** Provided passage **
• • • •
Aug 9–Fog by Kathryn Scanlan (2019) | print

Spare • Experimental fiction • Literary realism

Welcome to another Book Spotlight! Today’s feature, Aug 9–Fog, will appeal to those who gravitate toward literary realism.

Literary realism: a literary movement that represents reality by portraying mundane, everyday experiences as they are in real life. (Master Class)

All the books currently checked out on my library card contain the subject “everyday life”, books by Tove Jansson, Virginia Woolf, Kathryn Scanlan. These books highlight the beauty of the day-to-day, the minutiae of real life. This results in leisurely paced narratives that focus on character rather than plot; nothing much happens; characters talk about the weather, daily routines and what they’ll watch later on TV.

Scanlan’s Aug 9–Fog takes place over the course of one year, noting the passing seasons and little things like pulling weeds and having someone over to visit. I had to wonder what it is exactly that made me so instantly obsessed with it. In a note at the beginning of the book, Scanlan describes the source material which comes from an 86-year old’s diary. She asks, “Why does it compel me so? Isn’t it terribly banal?” I too, asked these questions. Why did I want to carry the book around with me? Why did I want to reread it and absorb the phrases as part of my own lexicon? Scanlan says, “The diarist’s voice, her particular use of language, is firmly, intractably lodged in my head.” I too, find the diarist’s voice in my head saying things like, “eyes got the glimmer”, “a grand day”, “leaves sure coming down”.
• • • •
** Questions **
**a)** List the three phrases in the diarist's voice that the writer of the book spotlight reports finding in their head.
**b)** According to the book spotlight, over what length of time does Aug 9–Fog take place?

** Dataset excerpts **
• • • •
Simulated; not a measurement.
{"formula": "Ti3TaN", "space_group": "Pm-3m", "property": "surface energy and work function", "of": {"face": "(1 1 1)", "terminations": ["Ti3Ta, with N at 1.20 Å beneath it as cut", "N, with Ti3Ta at 1.20 Å beneath it as cut"]}, "method": {"name": "r²SCAN on a slab", "program": "dft", "known_error": "In our r²SCAN tests, work functions were 0.2 eV too low on average and up to 0.7 (37 faces of 16 crystals), and five elements' mean surface energies within 21% of measurement; compounds' are untested."}, "notes": ["The surface stress is rough: in our test on one face of a metal, it went from 0.8 to 1.9 N/m with the mesh and the thickness.", "The cut breaks 20.0 Ti–Ta (2.94 Å), 20.0 Ti–Ti (2.94 Å) and 10.0 Ti–N (2.08 Å) bonds per nm², for the two new faces together.", "The slab's two sides differ, so its energy and stress are their means, and any pair of numbers is in the order of the terminations.", "The slab is bare and stoichiometric. A learned potential (PET-OMat) chose its cut and starting positions, from which r²SCAN relaxed it, with its middle held. A reconstruction may have been missed, and no other thickness was tried.", "The values leave out spin–orbit coupling."], "values": {"mean_surface_energy_J_per_m2": 2.8, "work_function_eV": [4.69, 4.66], "mean_tensile_surface_stress_averaged_over_directions_N_per_m": 0.2, "outer_atoms_move_out_from_slab_middle_A": [{"Ti": -0.07, "Ta": -0.07}, {"N": -0.5}]}, "structure": {"cell": {"a": 4.164}, "sites": [["Ti", "3c", 0, 0.5, 0.5], ["Ta", "1a", 0, 0, 0], ["N", "1b", 0.5, 0.5, 0.5]], "relaxed_in": "r²SCAN", "starting_structure": "a calculated one from the Open Quantum Materials Database", "slab": {"atoms": 30, "thickness_A": 14.4, "surface_cell": {"a": 5.89, "b": 5.89, "gamma": 60.0}}}, "ground_state": {"method": "r²SCAN", "program": "dft", "energy_above_hull_meV_per_atom": 77, "magnetic_order": "none"}, "notes_on_the_results": {"notes": ["Another cut of this face gives 2.74 J/m²."]}, "run_times": {"this_property": ["The learned potential PET-OMat, first guess at the structure, which DFT may not use (5 atoms): 12 s on 4 vCPUs (AMD EPYC).", "The learned potential PET-OMat, screening and relaxations of candidate slabs, 3 runs (at most 112 atoms): from 23 s (1 face) to 1.7 min (7 faces) on 16 vCPUs (Intel Xeon), summing to 2.6 min.", "r²SCAN relaxation in a fixed cell (20 atoms, 81 k-points, cell with vacuum, 5 steps): 1.7 min on 4 vCPUs (Intel Xeon Platinum 8259CL).", "r²SCAN relaxation in a fixed cell, 4 runs (cell with vacuum): from 34 s (30 atoms, 49 k-points, 6 steps) to 1.9 min (60 atoms, 28 k-points, 9 steps) on 16 vCPUs, summing to 4.7 min.", "r²SCAN single point, 4 runs: from 25 s (5 atoms, 2,704 k-points) to 63 s (20 atoms, 169 k-points, cell with vacuum) on 4 vCPUs, summing to 2.7 min.", "r²SCAN single point, 5 runs: from 24 s (30 atoms, 100 k-points, cell with vacuum) to 83 s (60 atoms, 60 k-points, cell with vacuum) on 16 vCPUs (AMD EPYC), summing to 4.1 min.", "Together these used 3.3 vCPU-hours.", "These runs were for 5 cuts of its faces together."]}}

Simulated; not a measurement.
{"formula": "MnPt7", "space_group": "Fm-3m", "property": "surface energy and work function", "of": {"face": "(1 1 0)", "terminations": ["4 Pt, with MnPt3 at 1.39 Å beneath it as cut", "MnPt3, with 4 Pt at 1.39 Å beneath it as cut"]}, "method": {"name": "r²SCAN on a slab", "program": "dft", "known_error": "In our r²SCAN tests on four faces of Fe and Ni, work functions were 0.25 to 1.0 eV too low, and Fe's mean surface energy matched measurement; other magnets' are untested."}, "notes": ["The slab was started in the crystal's magnetic order, and no other was tried at the face.", "The surface stress is rough: in our test on one face of a metal, it went from 0.8 to 1.9 N/m with the mesh and the thickness.", "The moments are sizes, for each element's outermost atoms, however deep those lie. Each is within a sphere whose radius is about 0.4 of its atom's shortest bond, so a change in that bond at the face changes the value by that alone.", "The cut breaks 41.3 Pt–Pt (2.78 Å) and 13.8 Mn–Pt (2.78 Å) bonds per nm², for the two new faces together.", "The slab's two sides differ, so its energy and stress are their means, and any pair of numbers is in the order of the terminations.", "The slab is bare and stoichiometric. A learned potential (PET-OMat) chose its cut and starting positions, from which r²SCAN relaxed it, with its middle held. A reconstruction may have been missed, and no other thickness was tried.", "The values leave out spin–orbit coupling.", "The remaining notes are on the crystal's structure and ground state.", "r²SCAN can give a metal moments that are too large, or that the real one lacks, and can choose the wrong order."], "values": {"mean_surface_energy_J_per_m2": 2.09, "work_function_eV": [5.13, 4.84], "mean_tensile_surface_stress_averaged_over_directions_N_per_m": 2.2, "outer_atoms_move_out_from_slab_middle_A": [{"Pt": -0.11}, {"Mn": -0.01, "Pt": -0.15}], "moment_within_spheres_of_topmost_atoms_μB": [{"Mn": 4.12}, {"Mn": 4.32}], "their_moment_within_spheres_in_the_crystal_μB": [{"Mn": 4.2}, {"Mn": 4.2}]}, "structure": {"cell": {"a": 7.859}, "sites": [["Mn", "4a", 0, 0, 0], ["Pt", "4b", 0.5, 0.5, 0.5], ["Pt", "24d", 0, 0.25, 0.25]], "relaxed_in": "r²SCAN", "starting_structure": "a calculated one from the Open Quantum Materials Database", "slab": {"atoms": 32, "thickness_A": 11.1, "surface_cell": {"a": 5.56, "b": 7.84, "gamma": 90.0}}}, "ground_state": {"method": "r²SCAN", "program": "dft", "energy_above_hull_meV_per_atom": 0, "magnetic_order": "antiferromagnetic"}, "notes_on_the_results": {"notes": ["Another cut of this face gives 1.96 J/m²."]}, "run_times": {"this_property": ["The learned potential PET-OMat, first guess at the structure, which DFT may not use (16 atoms): 9 s on 4 vCPUs (AMD EPYC).", "The learned potential PET-OMat, screening and relaxations of candidate slabs, 3 runs (at most 96 atoms): from 33 s (1 face) to 2.0 min (7 faces) on 16 vCPUs, summing to 3.4 min.", "r²SCAN relaxation in a fixed cell (48 atoms, 28 k-points, spin-polarised, cell with vacuum, 4 steps): 2.5 min on 16 vCPUs (AMD EPYC).", "r²SCAN single point (48 atoms, 60 k-points, spin-polarised, cell with vacuum): 10 s on one H100 GPU.", "r²SCAN single point (16 atoms, 900 k-points, spin-polarised): 50 s on 16 vCPUs (AMD EPYC).", "r²SCAN relaxation in a fixed cell, 3 runs (32 atoms, spin-polarised, cell with vacuum): from 55 s (49 k-points, 5 steps) to 2.7 min (35 k-points, 6 steps) on 16 vCPUs (AMD EPYC), summing to 5.5 min.", "r²SCAN single point, 5 runs (spin-polarised): from 35 s (16 atoms, 900 k-points) to 2.9 min (32 atoms, 70 k-points, cell with vacuum) on 16 vCPUs (AMD EPYC), summing to 8.2 min.", "Together these used 5.5 vCPU-hours and 10 s of an H100.", "These runs were for 4 cuts of its faces together."]}}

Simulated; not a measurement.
{"formula": "BaRe2O8", "space_group": "P-3m1", "property": "band gap", "method": {"name": "HSE06, without phonons or spin–orbit coupling, but for the values that name the coupling", "program": "dft"}, "notes": ["The change that spin–orbit coupling makes to the gap is from HSE06 made self-consistent with it."], "caution": "The crystal's structure or ground state is in some doubt; see the notes after the results.", "values": {"band_gap_eV": 5.48, "gap_type": "direct", "valence_top_at": "A", "conduction_bottom_at": "A", "least_direct_gap_eV": 5.48, "band_gap_with_spin_orbit_eV": 5.45, "gap_type_with_spin_orbit": "indirect, but nearly direct", "least_direct_gap_with_spin_orbit_eV": 5.46}, "structure": {"cell": {"a": 6.796, "c": 4.848}, "sites": [["Ba", "1a", 0, 0, 0], ["Re", "2d", "1/3", "2/3", 0.3945], ["O", "2d", "1/3", "2/3", 0.7479], ["O", "6i", 0.1934, 0.8066, 0.2842]], "relaxed_in": "r²SCAN+rVV10", "starting_structure": "a calculated one, made by putting other elements into a structure from the Materials Project or the Crystallography Open Database and relaxing it with the learned potential PET-OMat"}, "ground_state": {"method": "r²SCAN+rVV10", "program": "dft", "energy_above_hull_meV_per_atom": 54, "band_gap_eV": 4.39, "band_gap_with_spin_orbit_eV": 4.36, "magnetic_order": "none"}, "notes_on_the_results": {"notes": ["The valence bands are as high at H, to within 0.01 eV.", "The remaining notes are on the crystal's structure and ground state.", "The crystal's relaxation moved far from the starting structure.", "The crystal lies 54 meV per atom above another structure of this formula, one built by analogy with a form of PbRe₂O₈, in space group P31m."], "on_the_method": {"known_error": "In our tests on 35 oxides of early transition metals to which it gave over 4 eV, HSE06's gap was always wider than the measured one, mostly an edge of absorption, by 1.0 eV on average."}}, "run_times": {"this_property": ["HSE06 single point with band energies (11 atoms, 36 k-points, bands at 3 k-points): 13 s on 16 vCPUs (AMD EPYC).", "HSE06 single point (11 atoms, 36 k-points): 8 s on 16 vCPUs (AMD EPYC).", "HSE06+SOC single point (11 atoms, 36 k-points): 38 s on 16 vCPUs (AMD EPYC).", "Together these used 16 vCPU-minutes."]}}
• • • •
** List of solutions **
**a)**
- "eyes got the glimmer"
- "a grand day"
- "leaves sure coming down"

**b)** One year.